I’ve been asked on numerous occasions why do peoples' database benchmark results often vary. In other words why one observed transaction per second (TPS) value today and sometimes 20% or more off tomorrow. In short, why aren’t database benchmark results reliably repeatable?


Often people try to blame the benchmarking software. That is the logical choice since that software runs the benchmark and scores the result. But I’ve seen several database benchmarking tools exhibit this odd behavior. I know that commercial software gets rigorous QA testing, and open source or freeware tools have very active communities reporting issues. So I’m hesitant to throw any database benchmarking tools under the bus. The answer must lie elsewhere.


Another source of potential issues are the database benchmarks themselves. Maybe (and I’m totally just conjecturing here) the specs contain items open to interpretation or misinterpretation by those coding database benchmarking tools. In fact, it might even be possible that those database benchmark specs possess some design flaws. It’s possible.
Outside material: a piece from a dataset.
Calculated properties

DFT (r2SCAN) gives rhombohedral In<sub>2</sub>Ga<sub>3</sub>P<sub>2</sub>Sb<sub>3</sub> [R3m] a volumetric mass density of 5.198 g/cc, a nearest-neighbor distance averaged over all atoms of 2.567 angstrom, a lattice parameter a of 4.270 angstrom, a c lattice constant of 52.56 angstrom and an average Ga-site bond length (4 nearest neighbors) of 2.591 angstrom. DFT (r2SCAN) predicts that rhombohedral Y<sub>2</sub>Se<sub>3</sub> (diyttrium triselenide) [R-3] has a volumetric mass density of 4.625 g/cc, a nearest-neighbor distance averaged over all atoms of 2.831 angstrom, a lattice parameter a of 7.142 angstrom, a c lattice constant of 20.23 angstrom and an average Y-site bond length (6 nearest neighbors) of 2.870 angstrom. When Y2Se3 (Fddd) is measured, the density is 5.13 g/cm³. DFT (r2SCAN) gives orthorhombic Mo<sub>2</sub>TiVO<sub>8</sub> [Cmmm] (remark: not the ground state) a volumetric mass density of 5.464 g/cc, a nearest-neighbor distance averaged over all atoms of 1.951 angstrom, a lattice parameter a of 6.575 angstrom, a lattice parameter b of 6.756 angstrom, a c lattice constant of 5.729 angstrom and an average Mo-site bond length (6 nearest neighbors) of 1.996 angstrom. DFT (r2SCAN) predicts that cubic TiFe<sub>2</sub>Si [Fm-3m] has a volumetric mass density of 6.915 g/cc, a nearest-neighbor distance averaged over all atoms of 2.446 angstrom, a lattice parameter a of 5.649 angstrom and an average Si-site bond length (8 nearest neighbors) of 2.446 angstrom. Experiment gives TiFe2Si (Fm-3m) a = 5.72 Å (film, X-ray diffraction). DFT (r2SCAN) gives hexagonal W<sub>3</sub>Te<sub>4</sub> [P6<sub>3</sub>/m] a volumetric mass density of 10.27 g/cc, a nearest-neighbor distance averaged over all atoms of 2.735 angstrom, a lattice parameter a of 10.58 angstrom, a c lattice constant of 3.542 angstrom and an average W-site bond length (5 nearest neighbors) of 2.716 angstrom. DFT-PBEsol gives MnFe8Co3Pt4 [P4mm] a volumetric mass density of 12.47 g/cc, a nearest-neighbor distance averaged over all atoms of 2.490 angstrom, a lattice parameter a of 2.702 angstrom, a c lattice constant of 26.62 angstrom and an average Pt-site bond length (12 nearest neighbors) of 2.670 angstrom. DFT-PBEsol gives CoPt3 [Pmmn] a volumetric mass density of 18.97 g/cc, a nearest-neighbor distance averaged over all atoms of 2.680 angstrom, a lattice parameter a of 4.445 angstrom, a lattice parameter b of 5.393 angstrom, a c lattice constant of 4.705 angstrom and an average Pt-site bond length (12 nearest neighbors) of 2.713 angstrom. DFT-PBEsol gives tetragonal MnIr<sub>5</sub>Al<sub>4</sub> [P4/mmm] a volumetric mass density of 13.88 g/cc, a nearest-neighbor distance averaged over all atoms of 2.576 angstrom, a lattice parameter a of 2.999 angstrom, a c lattice constant of 14.95 angstrom and a first-shell ⟨d⟩ at the Ir site of 2.690 angstrom. DFT-PBEsol gives MnGeF6 [P-1] a volumetric mass density of 3.777 g/cc, a nearest-neighbor distance averaged over all atoms of 1.851 angstrom, a lattice parameter a of 5.212 angstrom, a lattice parameter b of 5.214 angstrom, a c lattice constant of 5.423 angstrom and an average Ge-site bond length (6 nearest neighbors) of 1.817 angstrom. r2SCAN+D3(BJ) gives trigonal TaMo<sub>3</sub>Se<sub>7</sub>Te [P3m1] a volumetric mass density of 7.420 g/cc, a nearest-neighbor distance averaged over all atoms of 2.561 angstrom, a lattice parameter a of 3.371 angstrom, a c lattice constant of 26.13 angstrom and an average Ta-site bond length (6 nearest neighbors) of 2.575 angstrom. DFT (r2SCAN) gives tetragonal Ru<sub>4</sub>AgPt<sub>3</sub>Al<sub>8</sub> [I4/mmm] a volumetric mass density of 9.898 g/cc, a nearest-neighbor distance averaged over all atoms of 2.594 angstrom, a lattice parameter a of 8.401 angstrom, a c lattice constant of 6.243 angstrom and an average Ag-site bond length (8 nearest neighbors) of 2.653 angstrom. hybrid DFT (HSE06) predicts that BaBe2CdB2O6F2 [P-3] has a volumetric mass density of 4.623 g/cc, a nearest-neighbor distance averaged over all atoms of 1.609 angstrom, a lattice parameter a of 4.676 angstrom, a c lattice constant of 8.030 angstrom and an average Cd-site bond length (6 nearest neighbors) of 2.323 angstrom.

But most database benchmarking tools have been around for years, some even well over a decade. My belief is that QA and communities would have reported real problems or bugs long ago. So again the real answer must lie elsewhere.


However there’s yet another source of potential issues we could indirectly blame on the database benchmark specs – very few people actually read or fully comprehend them. TPS is such a simple concept that any computer literate person should be able to run a database benchmarking tool. Wrong! Most of us know how to drive an automobile, but how many of us would get behind the wheel of a formula one race car and expect good things to happen? In a dozen or so years of helping people do database benchmarking, I can honestly say that maybe 25% of the people had read and understood the benchmark spec well enough to select options or parameters in the database benchmarking tools in order to obtain desired results. So here is probably the principal source of observed performance variance. But even the minority of well-prepared people still see variance. Why?


I have a belief that should make sense – but I cannot say that I have a mathematical proof or certainty that my explanation is 100% correct. But I will offer it nonetheless as I think at an absolute minimum it will radically reduce the observed performance variance for many people.


Let’s use a very simple analogy based on an automobile’s speedometer (MPH) and tachometer (RPM). Remember that MPH is what the police measure to see if you get a speeding ticket. So MPH is like the average response time – that which the database user observes. TPS are more like RPM’s – how hard the database engine is working. This distinction is simple yet critical.


If I don’t try to see the fastest speed at which the automobile can travel (i.e. I do not push it to its limit), then the RPM’s may well be meaningless. If I’m going 40 mph @ 2500 rpms, then it really matters what gear the automobile’s transmission is in. First gear may top out at 40 MPH, while fifth gear may permit speeds of 120 MPH or more at the same RPM’s.


The same is true for database benchmarking. It’s my experience that benchmark tests that do not push the hardware to its limits tend to have widely varying results at lower levels. I don’t know if it’s a flaw in the benchmark design or the software running it. I just know that a database server needs tested at the upper end of its capacity for the results to be both meaningful and repeatable.


Hence my advice to the people I work with doing database benchmarks is to size appropriately. My old notebook with an old Core 2 Duo (P8700) with 8 GB RAM and a first generation commercial grade SSD can handle a few hundred concurrent database sessions. Remember, a common transaction has “think time” in between operations, so 100 users might really mean just 10 concurrent operations at once. Therefore a current or one prior generation of XEON CPU with 128 GB RAM and an enterprise grade IO subsystem should be able to handle tens of thousands of concurrent sessions. Running tiny database benchmarks of under 1,000 users will fall into this area where results may well not be either reliable or repeatable. So test appropriately – even if it means more money for a properly sized tool. Testing workloads that are far too small for the hardware is really just an exercise in futility to place a checkmark somewhere that benchmarks were performed.